REMINDER: OFFER, DON’T JUST PROFFER

Ferguson v. Plaza Health Services at Edgemere
Dallas Court of Appeals, No. 05-12-01399-CV (June 11, 2014)
Justices FitzGerald, Fillmore, and Evans (Opinion)
Ferguson placed his mother in skilled nursing care at The Plaza at Edgemere. The agreement for her care stated that “The Plaza at Edgemere is a restraint-free community.” When Plaza sued Ferguson for unpaid invoices for his mother’s care, he sought to introduce evidence that restraints had been used on her, arguing this was in breach of their agreement. Plaza filed a motion in limine to prohibit the introduction of such evidence, which the trial court granted. During the pretrial hearing on that motion, Ferguson made a “proffer,” through counsel, describing generally the evidence he wanted to present on the subject. The trial court reaffirmed its ruling that such evidence would not be allowed. At trial, Ferguson did not attempt to introduce the evidence regarding use of restraints.

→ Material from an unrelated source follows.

Simulation summary

Mg2Al2Te2Se3 [P-3m1], at 600 K by r²SCAN+rVV10 → median free path (heat carriers) 12 nm, median speed (heat carriers) 2.0 km/s, median lifetime (heat carriers) 5.4 ps
lanthanum monosilicate (La2SiO5) [C2/c] by r²SCAN → computed least direct gap 5.13 eV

The Dallas Court of Appeals held that simply opposing a motion in limine and “proffering” a description of the disputed evidence before trial is not sufficient to preserve error for the exclusion of that evidence. Instead, during trial “the party must . . . (1) approach the bench and ask for a ruling; (2) formally offer the evidence; and (3) obtain a ruling on the offer” and make a formal offer of proof. Because Ferguson did not do any of that, his complaint regarding exclusion of the evidence was not preserved for appeal.